Pick a writing resource—any writing resource. Your favorite business writing blog will do, as will a copy of Strunk and White or any other style manual. You can even pick a textbook used for a college writing class. Take a good, long look through whatever resource you chose, and you’ll find the word “clarity” or “clear” somewhere within it, probably in bold or italic. Clarity is critical in any kind of writing, from fiction to business reports. But we shouldn’t forget how important it is in email communication.
Imagine an international team of people with varying levels of English language proficiency, using emails to work together on a project. Members of the team might have a hard time communicating with each other as it is, and if they don’t do their best to keep their email writing clear, mistakes are bound to happen because of a lack of understanding. But it’s not that hard to improve the clarity of writing in emails. All it takes are a few simple steps.
Limit the Number of Issues the Email Addresses
Ideally, each email should address only one issue. Emails that address multiple issues are often too long and too complicated. If the recipient can’t immediately address all of the issues you brought up, he might put off responding to any of them until later. You will often read advice to keep business emails five sentences long at most. That might not always be possible, but it does speak to the importance of being economical with the number of words or sentences you’re using and the number of topics you want to mention in the email.
Use Formatting and Structure to Enhance Clarity
We can’t always write emails using only five sentences. Sometimes it might be better to bundle a couple of related topics in a single email instead of sending out one short email after another. In those cases, structuring and formatting the email correctly will go a long way in making your writing clear. Using bullet points or numbering to clearly separate topics is one way of doing it. Writing short, one- or two-sentence paragraphs is another.
Write Using Simple and Effective Language
One thing that should never find its way into the email correspondence of an international team is jargon, except industry-specific jargon that everyone on the team understands. Using active voice whenever possible is common writing advice, and it can be useful for email writing. Be concise and use simple words. Whenever possible, use the “if-then” structure to discuss possible outcomes, and state clearly what you expect as the result of the email.
Make Full Use of the Subject Line
Subject lines are usually compared to newspaper headlines. They need to reflect the body of the message in a clear and informative way. They’re not the place to write the whole email, but there’s also no need to keep them to only one word. Use the subject line to clearly indicate what the topic of the email is. So, if you’re sending a report to your coworkers by email, writing “April sales projection report” as the subject line would be better that writing only “report.”
Review Before Sending
You should have a mental checklist of things you should pay particular attention to when proofreading for clarity.
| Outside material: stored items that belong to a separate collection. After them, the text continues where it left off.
DFT results

| Compound | Space group | Case | Method | Remark | Result |
|---|---|---|---|---|---|
| Ti3AgN | P63/mmc | - | PET-OMat-S (machine-learned potential) | - | compression modulus 134 GPa |
| magnesium metaphosphate (MgP2O6) | P-31m | - | r2SCAN+D3(BJ)-ATM | - | static dielectric constant ε_0 9 |
| K2NaH2F | Cm | - | r2SCAN+D3(BJ) | - | direction-averaged optical dielectric constant 2.423; long-wavelength refractive index n_∞ averaged over polarisation directions 1.557 |
| Pt4Ag6LiAu | I4/mmm | - | r2SCAN meta-GGA | - | compression modulus 138 GPa |
| La3ZnIn2 | P4/mmm | - | GGA-PBEsol | - | compression modulus 52 GPa |
| WNbAl10 | P312 | - | SG4 | - | computed band gap E_g 0.0 eV |
| BaSnSb2O8 | P-3m1 | - | r2SCAN+D3(BJ)-ATM | doubtful | hole eff. mass (directional harmonic avg.) 2.115 m₀ |
| yttrium indium oxide (YInO3) | Pnma | +0.8% biaxial strain in the (010) plane | HSE06 hybrid DFT | - | computed direct band gap 4.235 eV |
| ScIn2N3 | P-3m1 | -0.5% biaxial strain in the (0001) plane | SOGGA | - | average volume per atom 12 Å3/atom |
| Sc2RuCo | P4/mmm | - | GGA-PBEsol | - | direction-averaged ρλ 10.99 10⁻¹⁶ Ω m²; ρ_0λ within the basal plane 11.20 10⁻¹⁶ Ω m²; ρ_0λ along c 10.58 10⁻¹⁶ Ω m²; ν_VRH 0.302; v_L (polycrystal) 5.810 km s⁻¹; transverse elastic wave velocity in the polycrystal 3.097 km s⁻¹ |
| Al3AsSb2 | P3m1 | at 0.5 GPa | HSE06 hybrid DFT | - | computed direct band gap 1.131 eV |
| YScAu2Ge2 | P3m1 | +0.8% biaxial strain in the (0001) plane | GGA-PBEsol | - | average volume per atom 19 Å3/atom |
| Ti2Pt2S3Se5 | Pm | +0.75% uniaxial strain along [001] | rVV10 | - | density of states within about 0.4 eV of the Fermi energy 0.306 states/eV per atom; strain energy 0.089 meV atom⁻¹; tension-positive uniaxial stress 0.214 GPa |
| Mn2N | Pnnm | - | PET-OMat-S (machine-learned potential) | without LO-TO splitting | highest phonon wavenumber at q = 0 (without LO–TO splitting) 524 cm-1 |
| Li3TaS4 | P-43m | - | GGA-PBEsol | - | lowest Γ-point phonon frequency excluding acoustic modes (imaginary reported as negative) 86.96 cm-1; direction-averaged optical dielectric constant 3.051; lattice thermal conductivity (κ_xx + κ_yy + κ_zz)/3 at room temperature 2.065 W/m·K; average lattice thermal conductivity of the isotopically pure crystal at room temperature 2.065 W/m·K; long-wavelength refractive index n_∞ averaged over polarisation directions 1.747; n_e − n_o 0.000 |
| Sr2AuAs | R3m | - | vdW-DF3-opt1 | - | lowest Γ-point phonon frequency excluding acoustic modes (imaginary reported as negative) 58.16 cm-1 |
| Ba4Bi2O | I4mm | - | GGA-PBEsol | - | average volume per atom 36 Å3/atom |
| Ni2PtPd | P4/mmm | - | r2SCAN+rVV10 | doubtful: it includes the strain energy of another functional's geometry | E_form -0.1 eV atom⁻¹ |
| InB3N2Sb2 | P-4m2 | - | PET-MAD-S 1.6 (machine-learned potential) | without LO-TO splitting | highest phonon wavenumber at q = 0 (without LO–TO splitting) 710 cm-1 |
| In2Al4N3Sb3 | P3m1 | - | GGA-PBEsol | - | compression modulus 69 GPa |
| Ti5Cu3 | P4/mmm | - | GGA-PBEsol | - | compression modulus 137 GPa |
| BaFeSO6 | P312 | - | GGA-PBEsol | - | Voigt–Reuss–Hill shear modulus 55.15 GPa; Hill Young's modulus E_H 144.2 GPa; elastic stiffness coefficient c11 256.0 GPa; elastic stiffness coefficient c12 109.2 GPa; elastic stiffness coefficient c13 62.37 GPa; elastic stiffness coefficient c33 176.6 GPa |
| ordered CaS0.25Se0.75 | Pmmm | - | HSE06 hybrid DFT | - | computed direct band gap 3.050 eV |
| Al4GeHfO10 | Amm2 | at 10 GPa | PET-MAD-S 1.6 (machine-learned potential) | - | lowest Γ-point phonon frequency excluding acoustic modes (imaginary reported as negative) 126.6 cm-1 |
First-principles data

formula & system & method & remark & common logarithm of the rate constant of the back reaction in s⁻¹ per site, at 300 °C and unit coverages \\
\hline
bond-breaking step N$_2$H$_4$* → NH$_2$NH* + hydrogen adatom on molybdenum (110) with a preadsorbed NH density of 7.1 nm⁻² & A = 1.12 nm² & harmonic transition-state theory on rev-vdW-DF2 & this method missed its lab check on clean surfaces' barriers; the layer rearranges into a lower form than its reference; the layer has a lower arrangement that the search missed; the layer rearranges into a higher form than its reference, and a lower one may exist; the search may have missed a lower arrangement of the layer & -1.9 \\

Calculated properties

SevenNet-l3i5 (machine-learned potential) run on ZrPtSi2 (Cmcm, orthorhombic), As incorporated on the Si sublattice (3-fold site), 1/36 substitution finished: energy of substitution = 0.78 eV
DFT-PBEsol run on Ba2Mg2Ga (P-1, triclinic), Cd incorporated on the Ga sublattice, 1/6 substitution finished: energy of substitution = 0.26 eV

Computed values

Within SOGGA, rhombohedral copper sulfide CuS2 (R-3m) is found to have a density of states N(E) averaged over approximately EF ± 0.2 eV of 0.418 states/eV per atom and a mean carrier speed at the Fermi energy of 6.236 10⁵ m/s.
Within LDA, a (0001) slab of Ag-Cu compound Ag4Cu (roughly 11 Å in thickness, a {111} face of the cubic parent, outermost silver substituted with gold) is found to have a density of states N(E) averaged over approximately EF ± 0.2 eV of 0.294 states/eV per atom.
The (110) surface of Ti2PdCu2 (P4/nmm) (9.0 Å film) was studied in r2SCAN, where its density of states N(E) averaged over approximately EF ± 0.2 eV equals 0.649 states/eV per atom.
Within LDA, the (100) surface plane of orthorhombic hafnium tantalum molybdenum silicide Hf2TaMoSi2 (Pmn21) (5.3 Å thin film) is found to have a density of states N(E) averaged over approximately EF ± 0.2 eV of 0.896 states/eV per atom.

| Crystal | Theory | Valence band step from Ge$_2$Sb$_2$Te$_5$ to ScCl$_3$ [eV] | Conduction band step from Ge$_2$Sb$_2$Te$_5$ to ScCl$_3$ [eV] |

Pronoun references can get messy, so you should probably check them. Multiple negatives can be confusing. Writing too many nouns one after another is a sure way to make your writing unclear. Writing lists without using parallel construction is another mistake you should watch out for. If you implement all the advice from this article in your writing, you will only need a minute or two to review your emails. It’s always a good idea to take that minute and proofread, even if you’re entirely sure you did everything right on the first try.